I think of texinfo as a "TeX compiler".  I don't write programs in
assembly either (well, usually ;).

I've always advocated for "whatever system means the docs are stored and
edited with the code, that I can turn into whatever I need."  Roff,
html, texinfo, markup, whatever.  I know how to write converters.  DJGPP
had a rule about "every .c must have a .txh" where the .txh was a
texinfo snippet, and these had meta-info in them so the tools knew where
to put them in the manual.  gEDA's pcb had a "comments in code become
manual" system that used a short perl script to merge everything.  Etc.
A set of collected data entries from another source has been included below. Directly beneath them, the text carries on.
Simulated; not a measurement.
{"formula": "PtSO4", "space_group": "P4_2/m", "property": "refractive index and optical absorption", "method": {"name": "r²SCAN by independent particles, moved to HSE06's gap, without excitons, local fields, phonons or spin–orbit coupling", "program": "dft", "known_error": "In our tests on 54 crystals with direct gaps over 1.2 eV, it missed the refractive index measured below the gap by 3% on average, while Abbe numbers were about a quarter too high, and absorption near the edge was often only half the measured."}, "notes": ["If p, d or f levels of Pt form a band edge, spin–orbit coupling mixes them, which can brighten a weak or forbidden transition, though not one that parity forbids.", "If this gap lies between the filled and the empty d levels of Pt, excitations within that shell can absorb light far below it.", "The onsets share the error of HSE06's gap. We have no test on such crystals, and in our tests on nine compounds of Pd, Pt or Ir without moments, none an oxide, fluoride or chloride, HSE06 missed the measured gap by 0.3 eV on average, either way.", "Coordinates of k are in the reciprocal axes of the conventional cell.", "The remaining notes are on the crystal's structure and ground state.", "In our tests on compounds of Rh, Ir, Pd, Pt or Au with oxygen or a halogen, the gap in r²SCAN was typically 30 to 50% narrower than HSE06's, which may itself be too wide.", "With spin–orbit coupling a gap in r²SCAN is usually too narrow, so it needn't be nearer the real one than the gap without."], "caution": "Some of these results are doubtful; see the notes after them.", "structure": {"cell": {"a": 4.321, "c": 8.829}, "sites": [["Pt", "2c", 0, 0.5, 0], ["S", "2e", 0, 0, 0.25], ["O", "8k", 0.1874, 0.2173, 0.1571]], "relaxed_in": "r²SCAN", "starting_structure": "a calculated one from the Open Quantum Materials Database"}, "values": {"refractive_index_at_long_wavelengths": 1.87, "electronic_permittivity": 3.51, "refractive_index_at_589_nm": 1.91, "refractive_index_at_589_nm_by_polarisation": {"across c": 1.87, "along c": 1.99}, "birefringence_at_long_wavelengths": 0.109, "birefringence_at_589_nm": 0.127, "abbe_number": 32, "onset_of_direct_absorption_at_1_per_μm_eV": 4.39, "onset_above_band_gap_eV": 0.28, "onset_of_direct_absorption_at_10_per_μm_eV": 4.43, "direct_absorption_at_589_nm_per_μm": 0, "efficiency_of_an_ideal_solar_cell_0.5_μm_thick_by_direct_absorption_percent": 0.0}, "ground_state": {"method": "r²SCAN", "program": "dft", "energy_above_hull_meV_per_atom": 0, "magnetic_order": "none"}, "notes_on_the_results": {"notes": ["Every transition is moved up by 1.50 eV, which makes the least direct gap 4.39 eV, as in HSE06. The band gap in HSE06 is 4.11 eV, and without phonons nothing is absorbed between the two.", "The transition across r²SCAN's least direct gap, at a point near k = (0.47, 0.1, 0), is weak: its Kane energy 2|p|²/m is 0.15 eV, as a mean over polarisations (0.00 across c and 0.44 along c). The first transition at that point whose mean Kane energy is 1 eV or more lies 2.49 eV higher. But absorption is strong just above that gap, so the transition across the least direct gap doesn't describe the edge.", "The polarisations' onsets lie close together: their spread, from where one reaches 1 per μm to where all do, is 0.02 eV.", "Up to 11 eV, the mean ε₂, smoothed, has peaks of 2.1 at 4.9 eV, 5.2 at 6.8 eV, 4.6 at 8.3 eV and 3.8 at 10.0 eV.", "Spin–orbit coupling, which is left out, narrows the least direct gap by 0.19 eV, and may move the onsets by as much.", "The remaining notes are on the crystal's structure and ground state.", "An estimate puts this formula's other structure higher. It rests on a stored DFT result in the DFT code's r²SCAN+rVV10, shifted by a fit to the scale of the DFT code's r²SCAN. Only the shift depends on a structure that a learned potential relaxed."]}, "run_times": {"this_property": ["HSE06 single point with band energies (12 atoms, 64 k-points, bands at 1 k-point): 14 s on 16 vCPUs (AMD EPYC).", "r²SCAN single point with independent-particle optics, 2 runs (12 atoms, 100 k-points): 8 s (1 k-point for the optics, 30 empty bands) and 1.9 min (47 empty bands) on 4 vCPUs (AMD EPYC).", "Together these used 12 vCPU-minutes."]}}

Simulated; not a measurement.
{"formula": "Y3O4Br", "space_group": "Cmcm", "property": "point defect", "of": {"defect": "Cl on O's site", "site": ["O", "4c", 0, 0.5666, 0.25]}, "method": {"name": "HSE06 supercell at one k-point, with the atoms held where r²SCAN left them after a search in PBEsol, and corrected for its size", "program": "VASP 6.6.1, with our DFT code for the band gap and the permittivities, and pydefect 0.10.1 for the correction"}, "notes": ["The study in r²SCAN has these doubts. A charge more negative than −1 would be unusual for this defect, and isn't counted. Its last electrons may be trapped on the host's atoms beside it. Whether a charge more negative than −1 is stable isn't known, since that turns on an energy that this method can't give. The hybrid ran only on its structures, so a level beside a charge of −2 isn't settled here either.", "Only the nearest neighbours are listed, so longer bonds may be left out.", "The remaining notes are on the crystal's structure and ground state.", "The gap in r²SCAN is typically 20 to 30% too narrow, by our tests."], "caution": "Some of these results are doubtful; see the notes after them.", "structure": {"cell": {"a": 4.064, "b": 11.721, "c": 11.616}, "sites": [["Y", "4c", 0, 0.3819, 0.25], ["Y", "8f", 0, 0.3141, 0.603], ["O", "4c", 0, 0.5666, 0.25], ["O", "4c", 0, 0.809, 0.25], ["O", "8f", 0, 0.27, 0.0896], ["Br", "4a", 0, 0, 0]], "relaxed_in": "r²SCAN", "starting_structure": "a calculated one from the Materials Project"}, "values": {"host_band_gap_eV": 5.77, "stable_charges": [1, 0, -1], "further_charges_may_be_stable": true, "transition_levels": [{"charges": "+1/0", "above_valence_band_eV": 5.01, "below_conduction_band_eV": 0.76}, {"charges": "0/-1", "above_valence_band_eV": 5.35, "below_conduction_band_eV": 0.42}]}, "ground_state": {"method": "r²SCAN", "program": "our DFT code", "energy_above_hull_meV_per_atom": 0, "magnetic_order": "none"}, "notes_on_the_results": {"notes": ["Charges from +1 to −3 were calculated, in a supercell of 80 atoms whose images lie 11.6 Å apart. There, at one mean-value k-point, away from Γ, VASP relaxed 26 defect structures with PBEsol, and then, with r²SCAN, the best at each charge that the defect held. A relaxation stops, often at its first step in the second functional, once it is predicted to gain under 4 meV more in the first or 8 meV in the second, and that gain is counted. One that runs out of steps may have up to 50 meV left. The size correction (after Kumagai and Oba) uses a static permittivity of 9.4 to 15.0 by axis. Of three sites it is on the one that is lowest at a charge of +1, by 0.92 and 1.35 eV in PBEsol. Its other charges were started only there, and on another site its levels may differ.", "VASP then ran HSE06 on five of the defect's structures and on the perfect cell, with the atoms held. Those are the states that were stable in r²SCAN or might become so, and the hybrid hasn't tested any other charge. The valence-band top is the perfect cell's highest level, moved by r²SCAN's step from its k-point to the true top, and the gap of 5.8 eV is HSE06's by our DFT code.", "As the Fermi level rises through the gap, the defect's charge goes from +1 to 0, then −1. (+1/0) lies 5.01 eV above the valence-band top and 0.76 eV below the conduction-band bottom. (0/−1) lies 5.35 eV above the valence-band top and 0.42 eV below the conduction-band bottom.", "Counting from the valence-band top, the study from r²SCAN's energies, in the same gap, has (+1/0) at 4.87 eV; (0/−1) at 5.35 eV; (−1/−2) at 5.72 eV. Not all of that study's levels are settled.", "At a charge of +1, it has 3 Y at 2.60 to 2.68 Å and 2 O at 3.03 to 3.12 Å, where O had 3 Y at 2.17 to 2.21 Å and 1 O at 2.84 Å, and lies 1.0 Å off the site. At a charge of 0, with one unpaired electron and 74% of the atoms' spin on three Y, it has 3 Y at 2.69 to 2.76 Å and 5 O at 2.90 to 3.19 Å, where O had 3 Y at 2.17 to 2.21 Å and 1 O at 2.84 Å, and lies 1.5 Å off the site. At a charge of −1, it has 6 Y at 2.81 to 3.27 Å, 5 O at 2.86 to 3.24 Å and 2 Br at 3.32 Å, where O had 3 Y at 2.17 to 2.21 Å and 1 O at 2.84 Å, and lies 1.7 Å off the site.", "HSE06 often makes so wide a gap too narrow, by a few tenths of an eV or, in the widest, by over 2 eV, so levels may lie further from one edge or both than is given, and one just inside the true gap may be missed."], "on_the_method": {"known_error": "Twenty donors' levels were 0.13 eV from measured ones on average, but the eight deeper than 0.1 eV were 0.3 off and the worst 1.2."}}, "run_times": {"this_property": ["Our DFT code, r²SCAN single point (16 atoms, 40 k-points): 7 s on 4 vCPUs (Intel Xeon 6975P-C).", "Our DFT code, HSE06 single point with band energies (16 atoms, 24 k-points, bands at 1 k-point): 62 s on 16 vCPUs (AMD EPYC).", "Our DFT code, r²SCAN single point with band energies (16 atoms, 96 k-points, bands at 4 k-points): 12 s on 4 vCPUs (AMD EPYC).", "Our DFT code, r²SCAN DFPT Γ-point phonons, permittivity and Born charges with their ground state (16 atoms, 40 k-points, further k-points of its own for the field's response): 46 s on 16 vCPUs (AMD EPYC).", "pydefect, finite-size charge corrections, 30 runs: 2 to 3 s each on 4 vCPUs (AMD EPYC), summing to 83 s.", "Its runs, timed or not, include those on the perfect crystal, and the semilocal search for the defect's structures."]}}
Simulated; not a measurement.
{"formula": "PoO2", "space_group": "Fm-3m", "property": "relaxed structure and formation energy", "method": {"name": "r²SCAN", "program": "our DFT code", "known_error": "On oxides and halides in our tests, it missed measured formation enthalpies by 0.07 eV per atom and volumes by 1% on average."}, "notes": ["The values with spin–orbit coupling rest on a further run, with no atom moved. All the others leave it out. In our tests on six compounds, our DFT code and VASP differed by 0.01 eV per atom on average in the coupling's effect on the formation energy.", "The hull is built from a list of measured and predicted phases of these elements, in the same method. Most of those were relaxed by a learned potential and then loosely by DFT, which in a few left the potential's cell as it was.", "Without spin–orbit coupling, which lowers free atoms of Tl, Pb, Bi and Po, the cohesive energy is too high.", "The density takes Po's mass number as 209.", "A real form can lie above another if it is made at high pressure or temperature. DFT can also misrank two forms, as r²SCAN puts rutile above anatase, and hcp Co above bcc.", "Nearly all the compounds of Po from which the hull is built are copies of like elements' compounds, so a missing competing phase is likelier than usual.", "Polonium has no stable isotope, so this crystal is radioactive.", "Without spin–orbit coupling, the gap in r²SCAN of a compound of Pb, Bi or Po can be far wider than the real one, as it is in PbTe and Bi₂Te₃.", "With spin–orbit coupling a gap in r²SCAN is usually too narrow, so it needn't be nearer the real one than the gap without."], "caution": "Some of these results are doubtful; see the notes after them.", "values": {"formation_energy_eV_per_atom": -1.017, "energy_above_hull_meV_per_atom": 73, "cohesive_energy_eV_per_atom": 3.63, "band_gap_eV": 1.95, "gap_is_direct": false, "least_direct_gap_eV": 3.38, "density_g_per_cm3": 9.87, "volume_Å3_per_atom": 13.51, "magnetic_order": "none", "formation_energy_with_spin_orbit_eV_per_atom": -0.777, "band_gap_with_spin_orbit_eV": 1.33, "least_direct_gap_with_spin_orbit_eV": 2.9, "dimensions_of_bonding": 3, "is_polar": false, "nearest_neighbours_Å": {"Po–O": 2.36}, "neighbours": {"Po": "8 O at 2.36 Å [PoO₈ cube]", "O": "4 Po at 2.36 Å"}, "shortest_distances_of_other_pairs_Å": {"Po–Po": 3.86}, "lowest_mixture_of_other_formulas": [{"formula": "Po17O32", "space_group": "P-1", "share_of_atoms": 0.653, "formation_energy_eV_per_atom": -0.983, "structure_is_by_analogy": true}, {"formula": "Po4O9", "space_group": "R-3", "share_of_atoms": 0.347, "formation_energy_eV_per_atom": -0.886, "structure_is_by_analogy": true}], "energy_above_that_mixture_meV_per_atom": -67}, "measured": ["Measured at an unlisted temperature: a = 5.637 Å (Journal of the Chemical Society, page 4295, 1954; COD 1534201). The relaxed volume is 9.5% smaller.", "Measured: density 8.9 g/cm³.", "Measured: density 8.9 g/cm³ (cubic, 298 K).", "Measured: formation enthalpy -60 kcal/mol (298 K).", "Measured: formation enthalpy -60 kcal/mol, or -0.867 eV/atom (298 K).", "Measured: volume 14.93 Å³/atom (diffraction).", "Measured: volume 15.33 Å³/atom (diffraction)."], "structure": {"cell": {"a": 5.453}, "sites": [["Po", "4a", 0, 0, 0], ["O", "8c", 0.25, 0.25, 0.25]], "relaxed_in": "r²SCAN", "before_relaxation": {"source": "a measured one from the Crystallography Open Database", "space_group": "Fm-3m", "cell": {"a": 5.637}, "sites": [["Po", "4a", 0, 0, 0], ["O", "8c", 0.25, 0.25, 0.25]]}}, "repeats": [{"of": "relaxation and ground state", "report": ["VASP relaxed PoO₂ again in r²SCAN, from our DFT code's structure but with its own starting spins, with VASP's own PAW files and energies of the elements. Our DFT code's values are in brackets.", "It has space group Fm-3m, with a = 5.457 Å (5.453 Å).", "Formation energy: −1.009 eV per atom (−1.017).", "Volume: 13.54 Å³ per atom (13.51).", "Gap: 1.93 eV (1.95)."], "run_times": {"this_calculation": ["The learned potential PET-OMat, finite-difference Hessian to precondition DFT's relaxation (3 atoms): 12 s on 4 vCPUs (AMD EPYC)."]}}], "notes_on_the_results": {"notes": ["A learned potential took the relaxation's first steps, and DFT finished it. Its relaxation looked for no distortion of lower symmetry, except any that an order of spins or orbitals brings. A separate calculation of its harmonic phonons, in the same method, gave an imaginary mode. That may mean that the crystal would distort at 0 K. These values are for the structure as given.", "Its volume ends 9% smaller than in the measured structure from which it began, which is beyond the usual error.", "Through its 8 O, Po shares edges with 12 Po.", "The formation energy is relative to simple cubic Po and O₂ molecules.", "The crystal lies 73 meV per atom above another structure of this formula, one built by analogy with a form of TeO₂, in space group Pbca. That structure has a formation energy of −1.090 eV per atom and 15.1 Å³ per atom, and is listed with 24 atoms in its primitive cell. On its own mesh of k-points, that structure's gap is 2.9 eV in r²SCAN.", "The relaxed crystal is itself among the listed phases, and the Materials Project or the COD lists a sample in its space group.", "No moments survive from a start with parallel spins.", "The band gap is indirect, from L to a point near k = (0.56, 0, 0). The least direct gap lies at a point near k = (0.71, 0, 0). Here k is in the reciprocal axes of the conventional cell."]}, "run_times": {"relaxation_and_ground_state": ["Our DFT code, r²SCAN single point, 3 runs (3 atoms): from 1 s (1,024 k-points) to 3 s (6×6×6 k-mesh, spin-polarised) on 4 vCPUs, summing to 5 s.", "Our DFT code, r²SCAN relaxation (3 atoms, 6×6×6 k-mesh, 6 steps): 2 s on 4 vCPUs (AMD EPYC 9R45).", "Our DFT code, r²SCAN single point with band energies, 3 runs (3 atoms, 6×6×6 k-mesh): from 1 s (bands at 69 k-points) to 1 s (bands at 13 k-points) on 4 vCPUs (AMD EPYC), summing to 3 s.", "Our DFT code, r²SCAN+SOC single point with band energies, 2 runs (3 atoms, 5×5×5 k-mesh): 5 s (bands at 11 k-points) and 5 s (with a search for the band edges over many further k-points) on 4 vCPUs.", "Together these used 80 vCPU-seconds."]}}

Yes, I know why the man pages are separate.  I've advocated for the
glibc project to maintain its man pages along with the sources that
affect them, but it's easier to just have glibc developers be man page
contributors too.  I wrote the tunables docs a long time ago, but had to
hold back the patch until I knew which release would have the code
changes, so they would stay in sync.

> It's the sort of thing I'd try out were I on a mission to eradicate `in`
> request usage from the man-pages project's documents, but I have no such
> mission.

Nor do I, but I wondered if there was a programmatic way to automate
this so that the authors don't need to worry about it.  My general rule
is "the third time you repeat something, automate it."  I still don't
have a robot lawn mower, though ;-)

>> Now I wonder if the problem case is predictable enough to have the
>> preprocessor *know* when .EX needs the .in +4n, and when it doesn't...
>
> What preprocessor?

Whatever "sed" scripts we run in the Makefiles, that's all.  Currently
they just fill in the .TH data.

> As I understand it, one of Alex's objectives, as was Michael's before,
> is to keep the files in the man/man* directories directly renderable
> with "man -l".

I agree with that!

I just think we could relax the "and must be formatted exactly as a
release" a bit, in exchange for making it easier to contribute by
removing one or two rules the contributors need to know.

But that assumes that it's (1) purely cosmetic, and (2) automatable.  I
note that "man" formats according to the window's width, so even the
official tools don't honor the "and formatted exactly as" rule.

(wait, when did "man -l" happen?  Have I been missing that all along?